A wave of strikes washed through Poland in the summer of 1980. Among others, their participants demanded the establishment of labour unions independent of the communist authorities. The protest, which affected thousands of work places, forced the communist party to concessions and to sign an agreement with the workers, including the strongest of their organisations, the Interfactory Strike Committee of Lenin Shipyard in Gdańsk (31 August 1981). The founding of the Independent Self-Governing Labour Union “Solidarity” (Niezależny Samorządny Związek Zawodowy “Solidarność”, NSZZ “Solidarność”) in the autumn of 1980 was the first event of this kind in not only Poland but the whole Soviet-dependent Eastern Europe. It was a break with the monopoly of the communist rule that had lasted since the end of the Second World War, which aroused the anxiety of leaders of other Soviet bloc countries that their citizens would want to follow Poles.

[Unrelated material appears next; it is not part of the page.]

Calculated properties

HSE06-D3(BJ)//r2SCAN+rVV10 predicts that the etch step (*Si)Ge(OH)3 + HF(g) → *SiH + GeF(OH)3(g) (HF breaking the last Ge-Si back bond) on Si(111), with one H on each top Si atom (1.15 nm² cell) (remark: not checked against measurements) has a reactant adsorption energy (negative if bound) of -0.56 eV, an overall reaction energy (isolated reactants to isolated products) of 0.17 eV, a reaction energy ΔEr (free reactants to adsorbed products, desorption excluded) of -0.13 eV and an energy required to desorb the volatile reaction product of 0.31 eV. HSE06-D3(BJ)//r2SCAN+rVV10 predicts that the reaction O-HfCl3* + NH3 → O-HfCl2(NH2)* + HCl (co-reactant's ligand exchange; following O-H* + HfCl4 → O-HfCl3* + HCl; the grafted Hf is bonded to one O and one OH of the surface) on α-cristobalite SiO2(101) with 4.9 single silanols per nm² (1.63 nm² cell) (remark: not checked against measurements) has an adsorption energy before reaction (negative if bound) of -1.22 eV, a reaction energy ΔE, separated reactants → separated products of 0.88 eV, a ΔE_rxn from the separated reactants to the separated products, at the most favourable site found of 0.83 eV, an E(adsorbed products) − E(separated reactants), before desorption of 0.52 eV and an energy needed to release the adsorbed product into the gas phase of 0.36 eV. ωB97M-V//r2SCAN+rVV10 with a CCSD(T) cluster correction gives the reaction O-H* + AlCl3 → O-AlCl2* + HCl (first ligand exchange) on Ge(100)-2×1 covered by OH and H (one each per dimer), same-side OH arrangement along the dimer row (1.28 nm² supercell) (remark: not checked against measurements) an adsorption energy before reaction (negative if bound) of -2.34 eV, a reaction energy ΔE, separated reactants → separated products of -1.32 eV, an E(adsorbed products) − E(separated reactants), before desorption of -1.50 eV and an energy needed to release the adsorbed product into the gas phase of 0.19 eV. RPBE//r2SCAN+rVV10 gives the ligand transfer F* + AlCl(CH3)2 → Cl* + AlF(CH3)2, which hands Cl to a top Zn atom (originally bonded to 4 F and 1 O; already with 1 Cl in place of as many F) on (10-10) surface of fluorinated wurtzite-type ZnO, 11.9 F atoms/nm² (1.34 nm² supercell) (remark: not checked against measurements; the surface is metastable, as it has a lower form) an adsorption energy before reaction (negative if bound) of -0.49 eV, an overall reaction energy, separated reactants to separated products of -0.51 eV, an energy of the adsorbed products relative to the separated reactants, before desorption of -0.81 eV and an energy of the desorbed gaseous product relative to its adsorbed state of 0.30 eV. r2SCAN+rVV10 predicts that the reaction N-SiH2I* + H → N-SiHI* + H2 (hydrogen abstraction by a radical; following N-H* + SiH2I2 → N-SiH2I* + HI; the grafted Si is bonded to one NH of the surface) on β-Si3N4(0001) with 6.0 NH2 and 6.0 NH per nm² (1.50 nm² cell) (remark: not checked against measurements; no other adsorption site was searched) has a reactant adsorption energy (negative if bound) of -0.10 eV. ωB97M-V//r2SCAN+rVV10 predicts that the ligand transfer F* + GaCl3 → Cl* + GaFCl2, which hands Cl to a top Al atom (originally bonded to 5 F) on α-AlF3(01-12) at its fivefold site (1.92 nm² cell) (remark: not checked against measurements) has an adsorption energy before reaction (negative if bound) of -1.80 eV. RPBE//r2SCAN+rVV10 gives the reaction O-H* + ZnEt2 → O-ZnEt* + C2H6 (first ligand exchange) on anatase TiO2(001) surface hydroxylated with 4.7 singly coordinated (terminal) OH per nm² (1.28 nm² supercell) (remark: not checked against measurements) an adsorption energy before reaction (negative if bound) of 0.35 eV, a reaction energy ΔE, separated reactants → separated products of -1.27 eV, an E(adsorbed products) − E(separated reactants), before desorption of -0.99 eV and an energy needed to release the adsorbed product into the gas phase of -0.28 eV. ωB97M-V//r2SCAN+rVV10 predicts that the etch step (*Ge)(*GeH)(*Si)SiH + HF(g) → (*Ge)(*GeH)(*Si)SiF + H2(g) (HF replacing H) on Si0.5Ge0.5(100)-2×1 capped with one H per dimer atom (Si site with initial d(Si–H) = 1.49 Å, d(Si–Si) = 2.36 Å, d(Si–Ge) = 2.40, 2.45 Å, 1.22 nm² supercell) (remark: not checked against measurements; one random arrangement of the alloy) has an adsorption energy before reaction (negative if bound) of -0.21 eV, an overall reaction energy, separated reactants to separated products of -0.96 eV, an energy of the adsorbed products relative to the separated reactants, before desorption of -1.02 eV and an energy of the desorbed gaseous product relative to its adsorbed state of 0.06 eV. r2SCAN+rVV10 predicts that the etch step NF3(g) → F (on 1 Si) + NF2 (on 1 Si) (NF3 breaking its N-F bond) on bare NiSi(010), in the setting Pnma, whose b is the shortest axis (1.13 nm² cell) (remark: not checked against measurements; the surface is metastable, as it has a lower form) has an adsorption energy before reaction (negative if bound) of -0.45 eV and a reaction energy ΔEr from the isolated reactants to the product of -4.69 eV. rev-vdW-DF2//r2SCAN+rVV10 predicts that the reaction O-AlEt2* + H2O → O-AlEt(OH)* + C2H6 (co-reactant's ligand exchange; following O-H* + AlEt3 → O-AlEt2* + C2H6; the grafted Al is bonded to one O and one OH of the surface) on amorphous InGaZnO4 with 6.9 OH/nm² (1.16 nm² supercell) (remark: not checked against measurements; one patch of a glass that a learned potential made; the reference surface relaxed to a lower form) has an adsorption energy before reaction (negative if bound) of -0.68 eV, a reaction energy ΔE, separated reactants → separated products of -0.85 eV, a ΔE_rxn from the separated reactants to the separated products, at the most favourable site found of -1.79 eV, an E(adsorbed products) − E(separated reactants), before desorption of -1.01 eV and an energy needed to release the adsorbed product into the gas phase of 0.16 eV. rev-vdW-DF2//r2SCAN+rVV10 gives the reaction AsH3(g) → AsH2* + H* (dissociative adsorption) at the two atoms of one dimer (bare Si and bare Si) on clean Si0.25Ge0.75(001)-2×1, strained to the lattice of Si (−3.0%) (2.36 nm² cell) (remark: not checked against measurements; one random arrangement of the alloy) an adsorption energy before reaction (negative if bound) of -0.73 eV and an overall reaction energy, from the separated reactants to the product of -2.12 eV. RPBE//r2SCAN+rVV10 gives the reaction O-H* + Hf(NEtMe)4 → O-Hf(NEtMe)3* + HNEtMe (first ligand exchange) on hydroxylated α-Al2O3(0001), with 5.1 terminal OH and 5.1 bridging OH per nm² (1.37 nm² supercell) (remark: not checked against measurements) an adsorption energy before reaction (negative if bound) of 0.60 eV, a reaction energy ΔE, separated reactants → separated products of -0.50 eV, a ΔE_rxn from the separated reactants to the separated products, at the most favourable site found of -0.63 eV, an E(adsorbed products) − E(separated reactants), before desorption of 0.33 eV and an energy needed to release the adsorbed product into the gas phase of -0.83 eV. HSE06-D3(BJ)//r2SCAN+rVV10 gives the reaction BH3(g) → BH2* + H* (dissociative adsorption) at the two atoms of one dimer (bare Ge and bare Ge) on clean Si0.75Ge0.25(001)-(2×1) strained to Si (−1.0%) (2.36 nm² supercell) (remark: not checked against measurements; one random arrangement of the alloy) an adsorption energy before reaction (negative if bound) of -1.49 eV and an overall reaction energy, from the separated reactants to the product of -1.42 eV. r2SCAN+rVV10 gives the ligand transfer F* + SiCl2(CH3)2 → Cl* + SiFCl(CH3)2, which hands Cl to a top Ga atom (originally bonded to 5 F) on fivefold-coordinated site on GaF3(01-12) (2.01 nm² supercell) (remark: not checked against measurements) an adsorption energy before reaction (negative if bound) of -1.12 eV and an energy of the adsorbed products relative to the separated reactants, before desorption of -1.66 eV. HSE06-D3(BJ)//r2SCAN+rVV10 gives the ligand transfer F* + SiCl2(CH3)2 → Cl* + SiFCl(CH3)2, which hands Cl to a top Hf atom (originally bonded to 5 F and 3 O) on fluorinated m-HfO2(-111), F areal density 18.3 × 10¹⁴ cm⁻² (1.31 nm² supercell) (remark: not checked against measurements; the starting site has a lower form; the surface is metastable, as it has a lower form) an adsorption energy before reaction (negative if bound) of -0.70 eV and an energy of the adsorbed products relative to the separated reactants, before desorption of 0.52 eV. RPBE//r2SCAN+rVV10 gives the reaction NH3(g) → NH2* + H* (dissociative adsorption; NH2 goes to the Ga atom and H to the N atom) at two bonded surface atoms (bare Ga and bare N) on adsorbate-free GaN(10-10) with one In incorporated in the top layer at the closest like site not bonded to the reaction center (1.32 nm² supercell) (remark: not checked against measurements; the adsorbed state is at another site) an adsorption energy before reaction (negative if bound) of -1.05 eV. HSE06-D3(BJ)//r2SCAN+rVV10 predicts that the reaction H2(g) + CH3* → H* + CH4(g) (exchange with a surface group; the molecule's H atom bonds to the surface group's C atom, and the rest of the molecule stays on the surface) at a surface Ga atom on GaN(0001) with co-adsorbed H on surrounding sites (θ_H = 0.75 ML, neighbouring Ga site occupied by H, cell area 1.05 nm²) (remark: not checked against measurements) has an adsorption energy before reaction (negative if bound) of -0.24 eV, a reaction energy ΔE, separated reactants → separated products of -0.14 eV, an E(adsorbed products) − E(separated reactants), before desorption of -0.50 eV and an energy needed to release the adsorbed product into the gas phase of 0.36 eV. rev-vdW-DF2//r2SCAN+rVV10 gives the reaction O-H* + AlMe2Cl → O-AlMeCl* + CH4 (first ligand exchange) on amorphous Ta2O5 with 4.7 OH/nm² (1.27 nm² supercell) (remark: not checked against measurements; one patch of a glass that a learned potential made; other bonds change too) an adsorption energy before reaction (negative if bound) of -2.06 eV.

One of the most important events that took place during the legal activity of the union was the 1st National Congress of Delegates of Solidarity organised in the autumn of 1981 in Gdańsk (precisely on 5–10 September 1980 and 26 September – 7 October). The congress above all ended the almost one-year-long process of selecting the authorities of the union and formulated a plan for the next period of its activities. But, apart from impact on the current functioning of the organisation, the congress also resulted in the adoption of a series of documents of broader significance. One of them was the Appeal of the 1st National Congress of Delegates of Solidarity to the working men of Eastern Europe passed on 8 September. Through the document, Poles directly appealed to other nations subjugated to communism. Although it was very hard for the text to reach its addressees, it infuriated the leaders of communist parties in the Soviet bloc. Workers in the USSR were forced to take part in rallies where the Appeal was condemned. Leonid Brezhnev considered it a provocation and an attempt at promoting the idea of Solidarity in the countries of the communist bloc. Anti-solidarity rallies were also organised in Bulgaria, Czechoslovakia and Hungary. Protest letters were being sent to Poland, and the Politburo of the Polish United Workers’ Party (Polska Zjednoczona Partia Robotnicza, PZPR) regarded the document passed in Gdańsk as “mad provocation aimed against the allies of Poland.”

Three months later, General Wojciech Jaruzelski, the First Secretary of the Central Committee of PZPR and prime minister of the Polish People’s Republic, imposed martial law in Poland. Solidarity was officially liquidated, and ten thousand activists were interned. And yet the union survived in the underground and led to the fall of communism in Poland Europe in 1989.